The Castles of Edward I
Edward won’t win any popularity prizes in Wales, but he could build a castle (or rather his master builder, James of St George, certainly knew his stuff). During his conquest of Wales in 1277-83, Edward began building a chain of fortresses that are among the finest in the world. Four of them - Conwy, Harlech, Caernarfon and Beaumaris form a UNESCO World Heritage Site. All were besieged by Owain Glyndŵr during his uprising in 1400-15; of the four, only Caernarfon remained unbreached.
The Industrial Revolution
There were once 60 coal pits working two seams in North Wales, and the thriving Bersham Heritage Centre & Ironworks near Wrexham, but it’s the slate industry that made the biggest impression here. Entire mountains have been chewed away by quarries and mines that once produced at 485,000 tons of slate a year and employed 17,000 men. Their story is told brilliantly at the National Slate Museum, based in the old Dinorwig quarry.

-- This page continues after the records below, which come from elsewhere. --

| Crystal | Symmetry | Functional | Result |
|---|---|---|---|
| Na2LuO2(OH) | Pnma | ML-r2SCAN | phonon free energy at 50 K 87.4 meV per atom |
| Al2 Ni1 Rh2 Zn1 Zr3 | Pnnm | ML-r2SCAN | T_vis of a 10 nm film 17.8 % |
| Mg2 S1 Se3 Zn2 | P1 | ML-r2SCAN+rVV10 and r2SCAN | largest energy harvesting figure of merit e31,f²/ε 0.89 GPa |
| SrCaPb | Pnma | ML-r2SCAN | Debye characteristic temperature from the first moment of the phonon spectrum 192 K |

ML estimates (not simulated directly)

1. monoclinic Sr2VO3(NO4) in Cm: ML-r2SCAN high-frequency relative permittivity 2.8
2. Ir3Pt gate electrode on a-HfSiO4: ML-r2SCAN (remark: a learned potential made the glass) rigid work of separation 0.8 J/m^2
3. tetragonal Rb2CdO2 in I4/mmm, (101) slab, from the bulk band edges: ML-r2SCAN E_vac − E_VBM 2.9 eV
4. orthorhombic Sn2IF3 in Cmcm: ML-HSE06 high-frequency relative permittivity 4.3
5. monoclinic MgNb6O16 in Pm: ML-r2SCAN formation energy from the elements -2.9 eV per atom
6. monoclinic Dy2V3Si4Mo3W13 in P21/c: ML-r2SCAN elastic shear modulus 117 GPa
7. Ni3Mo2O9 in P21/m, (001) surface, from the bulk band edges: ML-HSE06 E_vac − E_VBM 8.6 eV
8. tetragonal Sb3PdSi2 in P-4m2, (101) slab: ML-r2SCAN surface energy 0.5 J/m^2
9. trigonal GeV3OS4 in P321: ML-r2SCAN formation energy from the elements -1.2 eV per atom
10. monoclinic Ag3Cr(PO4)2 in C2/m: ML-HSE06 high-frequency relative permittivity 3.7
11. tetragonal HgCdSnS4 in I-4: ML-HSE06+D3 estimated energy band gap 2.1 eV
12. monoclinic BaCaTaBiTe3O3 in C2/m, (111) slab: ML-r2SCAN E_vac − E_VBM 4.8 eV
13. triclinic Ge3Te4 in P1: ML-r2SCAN elastic shear modulus 10 GPa
14. Mn2Sc2S5 in P21: ML-r2SCAN+rVV10 B_0 69 GPa
15. Sc4O in Pm-3m, (100) surface: ML-RPBE RPBE ΔE_ads(*H) -0.8 eV
16. tetragonal Cd4Cu2SnTe4Se2S in I-42m, (101) slab, from the bulk band edges: ML-r2SCAN+rVV10 E_vac − E_VBM 5.2 eV
17. monoclinic YSc2MnB2 in C2/m: ML-HSE06 estimated energy band gap 0.0 eV
18. orthorhombic Ag2GeTe2S in Cmc21, Ni_{Ge} center: ML-r2SCAN+rVV10 with HSE06 band edges (remark: further charges may be stable) transition level ε(0/−) measured from the VBM 0.2 eV
19. hexagonal AuIn6Sn2 in P-62m: ML-r2SCAN plasma energy 6.1 eV
20. amorphous Ge6S69Te25: ML-r2SCAN with HSE06's shift (remark: a learned potential made the glass; this method failed a lab check) estimated optical band gap E_g from the Tauc plot 1.2 eV
21. RuO2 (110)/monolayer MoSe2: ML-r2SCAN+rVV10 with HSE06 band edges (remark: this method failed a lab check) Schottky barrier to the conduction band 1.4 eV
22. hexagonal Er2IrSi in P63/mmc, (0001) slab: ML-r2SCAN vacuum work function 2.7 eV
23. tetragonal CuSnTe10 in I-42m: ML-r2SCAN+rVV10 plasma energy 3.6 eV
24. amorphous P57H31N12 at 1.806 g/cm³: ML-r2SCAN (remark: a learned potential made the glass) static relative permittivity ε_r 9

Output of a DFT surrogate for possibly hypothetical materials

ML-r²SCAN run on LaIr2Ga9 in I4_1/amd finished: interband imaginary permittivity ε″ at 2 eV = 28.3
ML-r²SCAN run on CaSc7 in Fm-3m finished: interband imaginary permittivity ε″ at 2 eV = 11.9
ML-r²SCAN run on Hf2IrZn in P21/m finished: interband imaginary permittivity ε″ at 2 eV = 20.0
ML-r²SCAN run on Tm3Pt3Ga8 in Immm finished: interband imaginary permittivity ε″ at 2 eV = 26.6
ML-r²SCAN run on Sr2Ni3CuAs4 in P-4m2 finished: interband imaginary permittivity ε″ at 2 eV = 5.83
ML-r²SCAN run on Fe3Ni2Sn4 in P6_3/mmc finished: interband imaginary permittivity ε″ at 2 eV = 18.7
ML-r²SCAN run on Ba2Rh5Sn5 in Amm2 finished: interband imaginary permittivity ε″ at 2 eV = 15.2
ML-r2SCAN+rVV10 run on BaCaAl2Ga2Sb4 in R-3m finished: interband imaginary permittivity ε″ at 2 eV = 9.9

A fitted model's guesses for real and hypothetical materials.

Calculations on the tin tungsten oxide Sn2WO7 [P21/c, No. 14] with ML-r²SCAN+rVV10 yield a predicted energy gap of 2.33 eV.
Calculations on the PdIn–silicon(111) interface, with Bi segregation with ML-DFT-r2SCAN yield a specific interface energy γi of 0.72 J m⁻².
Calculations on the rhombohedral germanium telluride (11-20)/rhombohedral chromium(III) chloride (0001) heterojunction with ML-r²SCAN+rVV10 with HSE06 band edges yield a valence band offset ΔEv (positive if lower in CrCl3) of 3.27 eV.
Calculations on the Nb-Rh-Ir compound Nb5Rh4Ir [P4/mmm, No. 123] with ML-PBEsol + spin-orbit coupling yield a room-temperature resistivity of 15.1 micro-ohm cm.
With ML-DFT-r2SCAN, we obtain for the (01-15) facet of Gd-Fe-Ni-Cu compound GdFeNiCu [R3m, No. 160] a specific surface energy of 1.51 J m⁻².
With ML-RPBE, we obtain for the (111) surface of HfPt12In3 [P4/mmm] an energy of carbon adsorption with the revised Perdew–Burke–Ernzerhof (RPBE) functional of 2.07 eV.
With ML-r²SCAN+rVV10, we obtain for HgGa2SiP4 [I-42m, No. 121] a predicted energy gap of 1.62 eV.
With ML-r²SCAN+rVV10 with HSE06 band edges, we obtain for an aluminum-on-tin substitution in Ag2SnTeS2 [Imm2, No. 44] (remark: further charges may be stable) an acceptor ionization energy (0/-) of 0.05 eV.
With ML-DFT-r2SCAN, we obtain for Mn8Ga7Sb8I(10-10) surface [P-3m1, No. 164] a H adsorption energy (r2SCAN) of -0.23 eV.
With ML-DFT-r2SCAN, we obtain for melt-quenched amorphous Si-N-O (40 at.% N and 7 at.% O, balance Si, density 2.552 g/cm³) (remark: a learned potential made the glass) a static dielectric constant ε0 of 9.9.
Calculations on amorphous Pd44W22Se22Ga12 oxide with ML-DFT-r2SCAN (remark: a learned potential made the glass) yield a static dielectric constant ε0 of 12.1.
With ML-DFT-r2SCAN, we obtain for RhZn2In [I-4m2] a formation enthalpy of -0.29 eV per atom.
Calculations on the (010) facet of W-Mo compound W7Mo5 [Cmmm, No. 65] with ML-DFT-r2SCAN yield a specific surface energy of 3.32 J m⁻².
Calculations on a film of bcc chromium(110) on silicon carbide (111)A [F-43m], fit 2 with ML-r²SCAN+rVV10 with HSE06 band edges (remark: this method failed a lab check) yield an n-type barrier height of 0.70 eV.
Calculations on Sc4AsS3 [Cmmm, No. 65] with ML-DFT-HSE06 yield a predicted energy gap of 0.00 eV.
Calculations on Ba6Sr2SeS3O4 [P2/m, No. 10] with ML-r²SCAN+rVV10 yield a compression modulus of 54 GPa.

| Crystal | Symmetry | System | Method | Remark | Defect formation enthalpy at mid-gap E_F under the growth conditions most favourable to the defect [eV] |
|---|---|---|---|---|---|
| Ga3AlP4 | #121 | substitutional Si on the Al site | an ML model of the study of a defect (r2SCAN, against HSE06's band edges) | further charges may be stable | 0.10 |
| InAlN2 | #26 | substitutional Mg on the Al site | an ML model of the study of a defect (r2SCAN, against HSE06's band edges, with one trapped carrier's self-interaction removed) | further charges may be stable | 0.93 |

Estimates from a network trained on simulations for real and hypothetical materials:

We ran ML-HSE06 hybrid DFT on Mg on Al's site in Al4SbAs3 (space group P-43m) (remark: further charges may be stable) and found that its transition level above valence band (0/-1) is 0.14 eV.
We ran ML-HSE06 hybrid DFT on Li on Mg's site in SrMg2S3 (space group P-3m1) (remark: further charges may be stable) and found that its transition level above valence band (0/-1) is 0.28 eV.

Neural-network predictions for known or invented materials.

We ran ML-DFT (r2SCAN) on Ba$_{3}$Ge$_{4}$S (No. 140) and found that its electronic dielectric permittivity ε$_{el}$ (r2SCAN meta-GGA) is 10.5.
When Sr$_{3}$Co(CN)$_{3}$ (No. 176) is calculated with ML-DFT (r2SCAN), the electronic part of the relative permittivity (ε$_{el}$) is 5.64.
We ran ML-HSE06, on the structure from r2SCAN+U on NiGeO$_{3}$ (No. 148) and found that its electronic part of the relative permittivity (ε$_{el}$) is 4.06.
We ran ML-DFT (r2SCAN) on ScAsN2 (I-42d) and found that its electronic dielectric permittivity ε$_{el}$ (r2SCAN meta-GGA) is 7.79.
When AcSbS$_{3}$ (No. 62) is calculated with ML-DFT (r2SCAN), the electronic dielectric permittivity ε$_{el}$ (r2SCAN meta-GGA) is 8.3.
When Ba$_{2}$Ge$_{5}$Ti$_{3}$O$_{18}$ (No. 174) is calculated with ML-DFT (r2SCAN), the electronic dielectric permittivity ε$_{el}$ (r2SCAN meta-GGA) is 3.83.
We ran ML-hybrid DFT (HSE06) on Ba$_{2}$Zr$_{7}$O$_{16}$ (No. 148) and found that its electronic part of the relative permittivity (ε$_{el}$) is 4.28.
We ran ML-r2SCAN and HSE06 on Gd2In4O9 (P-1) and found that its electronic part of the relative permittivity (ε$_{el}$) is 4.07.
When double perovskite Sr$_{2}$CaUO$_{6}$ is calculated with ML-DFT (r2SCAN), the electronic part of the relative permittivity (ε$_{el}$) is 3.78.
We ran ML-HSE06, on the structure from r2SCAN+U on CrFe$_{2}$Ni$_{2}$F$_{11}$ (No. 12) and found that its electronic part of the relative permittivity (ε$_{el}$) is 2.44.
We ran ML-hybrid DFT (HSE06) on double perovskite Nd2ZnIrO6 and found that its electronic part of the relative permittivity (ε$_{el}$) is 5.32.
We ran ML-DFT (r2SCAN) on Li8As2Te (R-3m) and found that its electronic dielectric permittivity ε$_{el}$ (r2SCAN meta-GGA) is 6.16.
When Li$_{6}$SnF$_{8}$ (No. 139) is calculated with ML-r2SCAN+U and HSE06, the electronic part of the relative permittivity (ε$_{el}$) is 2.45.
When ZrF4 (C2/c) is calculated with ML-DFT (r2SCAN), the electronic dielectric permittivity ε$_{el}$ (r2SCAN meta-GGA) is 2.77.
When Mg$_{2}$Ga$_{3}$CrS$_{8}$ (No. 166) is calculated with ML-r2SCAN and HSE06, the electronic part of the relative permittivity (ε$_{el}$) is 6.14.
We ran ML-hybrid DFT (HSE06) on Fr$_{2}$NaCoH$_{6}$ (No. 164) and found that its electronic part of the relative permittivity (ε$_{el}$) is 3.01.
When Li$_{2}$TaO$_{3}$ (No. 26) is calculated with ML-DFT (r2SCAN), the electronic part of the relative permittivity (ε$_{el}$) is 5.44.
When CaSi$_{2}$ (No. 62) is calculated with ML-DFT (r2SCAN), the electronic dielectric permittivity ε$_{el}$ (r2SCAN meta-GGA) is 13.6.
We ran ML-hybrid DFT (HSE06) on Cu$_{2}$CrGaO$_{4}$ (No. 164) and found that its electronic part of the relative permittivity (ε$_{el}$) is 5.14.
When Ba$_{2}$Ga$_{2}$O$_{5}$ (No. 46) is calculated with ML-DFT (r2SCAN), the electronic part of the relative permittivity (ε$_{el}$) is 3.91.
When MgSiAg$_{2}$Te$_{6}$S$_{7}$ (No. 31) is calculated with ML-hybrid DFT (HSE06), the electronic part of the relative permittivity (ε$_{el}$) is 8.2.
When Zn$_{3}$Ga$_{7}$Sn$_{3}$N$_{13}$ (No. 173) is calculated with ML-DFT (r2SCAN), the electronic dielectric permittivity ε$_{el}$ (r2SCAN meta-GGA) is 6.39.
We ran ML-hybrid DFT (HSE06) on Mg$_{3}$Sc$_{2}$Fe$_{3}$Ag$_{3}$Se$_{2}$F$_{20}$ (No. 163) and found that its electronic part of the relative permittivity (ε$_{el}$) is 2.79.
We ran ML-r2SCAN and r2SCAN+rVV10 on MoO$_{3}$ (No. 14) and found that its electronic part of the relative permittivity (ε$_{el}$) is 5.48.
We ran ML-hybrid DFT (HSE06) on Co9O10 (P-1) and found that its electronic part of the relative permittivity (ε$_{el}$) is 5.77.
When SrMnF4 (I4/mcm) is calculated with ML-r2SCAN+U and HSE06, the electronic part of the relative permittivity (ε$_{el}$) is 2.18.
When InGa$_{7}$HgAs$_{10}$ (No. 20) is calculated with ML-DFT (r2SCAN), the electronic dielectric permittivity ε$_{el}$ (r2SCAN meta-GGA) is 14.1.
When EuPS$_{3}$ (No. 14) is calculated with ML-r2SCAN and HSE06, the electronic part of the relative permittivity (ε$_{el}$) is 4.88.
When C$_{5}$H$_{8}$O$_{3}$S (No. 2) is calculated with ML-DFT (r2SCAN), the electronic part of the relative permittivity (ε$_{el}$) is 2.59.
We ran ML-hybrid DFT (HSE06) on Cs$_{3}$Y$_{3}$SiS$_{7}$ (No. 4) and found that its electronic part of the relative permittivity (ε$_{el}$) is 4.72.
When TlAl(CO$_{3}$)$_{2}$ (No. 148) is calculated with ML-DFT (r2SCAN), the electronic dielectric permittivity ε$_{el}$ (r2SCAN meta-GGA) is 3.05.
We ran ML-DFT (r2SCAN) on MgTaNbO$_{6}$ (No. 40) and found that its electronic dielectric permittivity ε$_{el}$ (r2SCAN meta-GGA) is 4.82.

The slate was hauled to sea ports by light railways, several of which – like the Talyllyn and Ffestiniog & Welsh Highland railways – have been beautifully preserved. Coal and iron trade left another superb landmark in the Pontcysyllte Aqueduct.
The old aristocracy and new industrial barons acquired huge wealth from their estates and quarries, which they lavished on castles and country houses. Powis Castle has priceless treasures from Clive of India’s conquests, Plas Newydd County house & Gardens has terrific art and historical collections, while Erddig specialises in the ‘upstairs-downstairs’ relationship between the master and servant classes.
Penrhyn Castle was built by wealth dubiously acquired through slavery in Jamaica and hard labour in local slate quarries, which its National Trust custodians unflinchingly recount. Whatever their origins, they’re all lovely places to visit today.
The 20th century
Here’s a quiz question: who is the only British prime minister to have spoken English as his second language? That’ll be David Lloyd George, who grew up in the little Welsh-speaking village of Llanystumdwy, where his childhood home is now the Lloyd George Museum.
He built a local reputation as a campaigner for equality and reform, and was elected to parliament in 1890 by a tiny margin of 18 votes. He served as prime minister from 1916 to 1922, leading the country through the end of the First World War and the tricky aftermath. The social reforms that he pioneered laid the foundation for many of the freedoms we take for granted today.